Triik arrived in Berlin in early 1911 at the latest. This was the last big European art centre he ever got to know. Although the time spent there turned out to be very difficult for Triik, it could also be seen as the final stage in the artist’s self-advancement. Before WW I, conquering the European art scene was a serious personal test for Estonian artists in every sense. There was no system in Estonia at that time to support artists (although it gradually emerged after the independent Republic of Estonia was proclaimed in 1918). It’s no wonder that the myth of the ‘freezing artist’, which still survives in Estonian art history, was born then. The hardships of everyday life (shortage of money, starvation, adapting to a new cultural environment without knowing the local language, isolation etc) certainly offered a solid foundation to the stereotype. Triik’s everyday life in Berlin was also darkened by constant financial worries, memories of disappointments and misunderstandings about his creative aspirations experienced back home.

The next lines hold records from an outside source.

crystal  theory  remark  result
YInO3/K0.5Na0.5SbO3 on KTaO3(001)  an ML model of a dielectric-dependent hybrid with spin–orbit coupling  this method failed a lab check  valence band step from K$_{0.5}$Na$_{0.5}$SbO$_3$ to YInO$_3$ 0.57 eV
interface of BaSnO$_3$ with K$_{0.5}$Ag$_{0.5}$Ta$_{0.5}$Nb$_{0.5}$O$_3$ on a (001) LaScO$_3$ substrate  an ML model of a dielectric-dependent hybrid with spin–orbit coupling  this method failed a lab check  valence band step from K$_{0.5}$Ag$_{0.5}$Ta$_{0.5}$Nb$_{0.5}$O$_3$ to BaSnO$_3$ -0.73 eV
interface of CaZr$_{0.5}$Hf$_{0.5}$O$_3$ with BaZr$_{0.75}$Hf$_{0.25}$O$_3$ on a (001) PbSnO$_3$ substrate  an ML model of a dielectric-dependent hybrid with spin–orbit coupling  this method failed a lab check  valence band step from BaZr$_{0.75}$Hf$_{0.25}$O$_3$ to CaZr$_{0.5}$Hf$_{0.5}$O$_3$ -0.02 eV
interface of β-Al$_{1.25}$Ga$_{0.75}$O$_3$ with β-Al$_{1.5}$In$_{0.5}$O$_3$ on a (−201) β-Al$_{1.5}$Ga$_{0.5}$O$_3$ substrate  an ML model of a dielectric-dependent hybrid with spin–orbit coupling  this method failed a lab check  valence band step from β-Al$_{1.5}$In$_{0.5}$O$_3$ to β-Al$_{1.25}$Ga$_{0.75}$O$_3$ -0.35 eV
interface of β-Al$_{0.5}$In$_{0.5}$GaO$_3$ with β-Al$_{0.75}$In$_{0.25}$GaO$_3$ on a (−201) β-Al$_{0.5}$Ga$_{1.5}$O$_3$ substrate  an ML model of a dielectric-dependent hybrid with spin–orbit coupling  this method failed a lab check  valence band step from β-Al$_{0.75}$In$_{0.25}$GaO$_3$ to β-Al$_{0.5}$In$_{0.5}$GaO$_3$ 0.38 eV
SrZrO3/KNbO3 on LaAl0.25Sc0.75O3(001)  an ML model of a dielectric-dependent hybrid with spin–orbit coupling  this method failed a lab check  valence band step from KNbO$_3$ to SrZrO$_3$ -0.52 eV
interface of LaLuO$_3$ with AgTaO$_3$ on a (001) LSAT substrate  an ML model of a dielectric-dependent hybrid with spin–orbit coupling  this method failed a lab check  valence band step from AgTaO$_3$ to LaLuO$_3$ -0.12 eV
β-Al0.75In0.5Ga0.75O3/β-Al0.25In0.5Ga1.25O3 on β-Al0.5Ga1.5O3(−201)  an ML model of a dielectric-dependent hybrid with spin–orbit coupling  this method failed a lab check  valence band step from β-Al$_{0.25}$In$_{0.5}$Ga$_{1.25}$O$_3$ to β-Al$_{0.75}$In$_{0.5}$Ga$_{0.75}$O$_3$ -0.08 eV
interface of PbHfO$_3$ with KTaO$_3$ on a (001) Sr$_{0.5}$Pb$_{0.5}$TiO$_3$ substrate  an ML model of a dielectric-dependent hybrid with spin–orbit coupling  this method failed a lab check  valence band step from KTaO$_3$ to PbHfO$_3$ 1.05 eV
interface of SrSn$_{0.5}$Ti$_{0.5}$O$_3$ with CaSnO$_3$ on a (001) PbHf$_{0.25}$Ti$_{0.75}$O$_3$ substrate  an ML model of a dielectric-dependent hybrid with spin–orbit coupling  this method failed a lab check  valence band step from CaSnO$_3$ to SrSn$_{0.5}$Ti$_{0.5}$O$_3$ 0.45 eV
interface of SrZr$_{0.5}$Hf$_{0.5}$O$_3$ with SrSnO$_3$ on a (001) KTa$_{0.5}$Nb$_{0.5}$O$_3$ substrate  an ML model of a dielectric-dependent hybrid with spin–orbit coupling  this method failed a lab check  valence band step from SrSnO$_3$ to SrZr$_{0.5}$Hf$_{0.5}$O$_3$ 0.23 eV
interface of AgNbO$_3$ with SrSn$_{0.25}$Ti$_{0.75}$O$_3$ on a (001) LSAT substrate  an ML model of a dielectric-dependent hybrid with spin–orbit coupling  this method failed a lab check  valence band step from SrSn$_{0.25}$Ti$_{0.75}$O$_3$ to AgNbO$_3$ 1.06 eV
interface of KNbO$_3$ with Ba$_{0.5}$Sr$_{0.5}$ZrO$_3$ on a (001) BaTiO$_3$ substrate  an ML model of a dielectric-dependent hybrid with spin–orbit coupling  this method failed a lab check  valence band step from Ba$_{0.5}$Sr$_{0.5}$ZrO$_3$ to KNbO$_3$ 0.42 eV
interface of β-Al$_{1.5}$In$_{0.5}$O$_3$ with β-In$_{0.25}$Ga$_{1.75}$O$_3$ on a (001) β-In$_{0.5}$Ga$_{1.5}$O$_3$ substrate  an ML model of a dielectric-dependent hybrid with spin–orbit coupling  this method failed a lab check  valence band step from β-In$_{0.25}$Ga$_{1.75}$O$_3$ to β-Al$_{1.5}$In$_{0.5}$O$_3$ -0.30 eV
YScO3/YSc0.5Lu0.5O3 on Sr0.5Ca0.5TiO3(001)  an ML model of a dielectric-dependent hybrid with spin–orbit coupling  this method failed a lab check  valence band step from YSc$_{0.5}$Lu$_{0.5}$O$_3$ to YScO$_3$ -0.31 eV
interface of KNbO$_3$ with La$_{0.5}$Y$_{0.5}$Al$_{0.75}$Sc$_{0.25}$O$_3$ on a (001) SrZrO$_3$ substrate  an ML model of a dielectric-dependent hybrid with spin–orbit coupling  this method failed a lab check  valence band step from La$_{0.5}$Y$_{0.5}$Al$_{0.75}$Sc$_{0.25}$O$_3$ to KNbO$_3$ 0.41 eV
interface of PbTiO$_3$ with Ba$_{0.5}$Ca$_{0.5}$Hf$_{0.25}$Sn$_{0.75}$O$_3$ on a (001) LaAl$_{0.5}$Lu$_{0.5}$O$_3$ substrate  an ML model of a dielectric-dependent hybrid with spin–orbit coupling  this method failed a lab check  valence band step from Ba$_{0.5}$Ca$_{0.5}$Hf$_{0.25}$Sn$_{0.75}$O$_3$ to PbTiO$_3$ 1.85 eV
SrZr0.25Ge0.75O3/Ba0.5Pb0.5TiO3 on Sr0.5Pb0.5TiO3(001)  an ML model of a dielectric-dependent hybrid with spin–orbit coupling  this method failed a lab check  valence band step from Ba$_{0.5}$Pb$_{0.5}$TiO$_3$ to SrZr$_{0.25}$Ge$_{0.75}$O$_3$ -1.02 eV
interface of K$_{0.5}$Ag$_{0.5}$NbO$_3$ with SrTiO$_3$ on a (001) BaTiO$_3$ substrate  an ML model of a dielectric-dependent hybrid with spin–orbit coupling  this method failed a lab check  valence band step from SrTiO$_3$ to K$_{0.5}$Ag$_{0.5}$NbO$_3$ 0.09 eV
interface of PbTi$_{0.25}$Ge$_{0.75}$O$_3$ with YScO$_3$ on a (001) SrZrO$_3$ substrate  an ML model of a dielectric-dependent hybrid with spin–orbit coupling  this method failed a lab check  valence band step from YScO$_3$ to PbTi$_{0.25}$Ge$_{0.75}$O$_3$ 0.83 eV
interface of LaGaO$_3$ with BiLuO$_3$ on a (001) NdScO$_3$ substrate  an ML model of a dielectric-dependent hybrid with spin–orbit coupling  this method failed a lab check  valence band step from BiLuO$_3$ to LaGaO$_3$ -1.12 eV
interface of La$_{0.5}$Y$_{0.5}$ScO$_3$ with BaSn$_{0.25}$Ti$_{0.75}$O$_3$ on a (001) NaNbO$_3$ substrate  an ML model of a dielectric-dependent hybrid with spin–orbit coupling  this method failed a lab check  valence band step from BaSn$_{0.25}$Ti$_{0.75}$O$_3$ to La$_{0.5}$Y$_{0.5}$ScO$_3$ 0.10 eV
interface of Sr$_{0.5}$Ca$_{0.5}$SnO$_3$ with PbZrO$_3$ on a (001) SrTiO$_3$ substrate  an ML model of a dielectric-dependent hybrid with spin–orbit coupling  this method failed a lab check  valence band step from PbZrO$_3$ to Sr$_{0.5}$Ca$_{0.5}$SnO$_3$ -1.63 eV
interface of β-AlIn$_{0.5}$Ga$_{0.5}$O$_3$ with β-In$_{0.25}$Ga$_{1.75}$O$_3$ on a (−201) β-Al$_{0.25}$Ga$_{1.75}$O$_3$ substrate  an ML model of a dielectric-dependent hybrid with spin–orbit coupling  this method failed a lab check  valence band step from β-In$_{0.25}$Ga$_{1.75}$O$_3$ to β-AlIn$_{0.5}$Ga$_{0.5}$O$_3$ 0.09 eV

Learned estimates of DFT results

amorphous Si$_{0.89}$B$_{0.11}$O$_{1.013}$N$_{0.621}$
functional: ML-r2SCAN+rVV10
remark: a learned potential made the glass
mass density: 2.5 g/cm³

In Berlin, the artist who was at the summit of his creative powers, accepted any kind of design job that required only basic professional skills in order to survive, e.g designing postcards to be sold in Russia. The artist who had so far fulfilled lofty tasks initiated by the modern breakthrough in art, now felt like a teller of cheap tales, and a cornered animal. There is very little documentary material about the experiences of Estonian artists in big European art capitals. Triik’s letter from Berlin to Juhan Luiga asking for a loan thus seems both an outburst of a personal tragedy and a paradigmatic generalisation of an Estonian artist finding himself in a foreign country: “I cannot, my common sense, my whole being are unable to accept that I destroy myself day after day, destroy, suppress, kill everything I have cultivated in myself over the years with great effort and serious aspirations as something right, as something useful.”2

Knowing languages and being more intelligent in many ways than some other artists, Triik seemed to perceive more acutely the conflict between artists’ constant need to survive and their intellectual aspirations. However, there was the additional culture conflict. The scope of cultural life in Paris and Berlin evoked culture shock in those coming from the provinces, and it took a long time to recover, often expressed in a creative pause, a momentary halt. Triik produced only one remarkable work during his Berlin period: Portrait of Ants Laikmaa (1913). His expressionist drawings Martyr and Hunt, essential works of Estonian art, were produced a bit later in Estonia primarily as an eruption of the described anxiety.   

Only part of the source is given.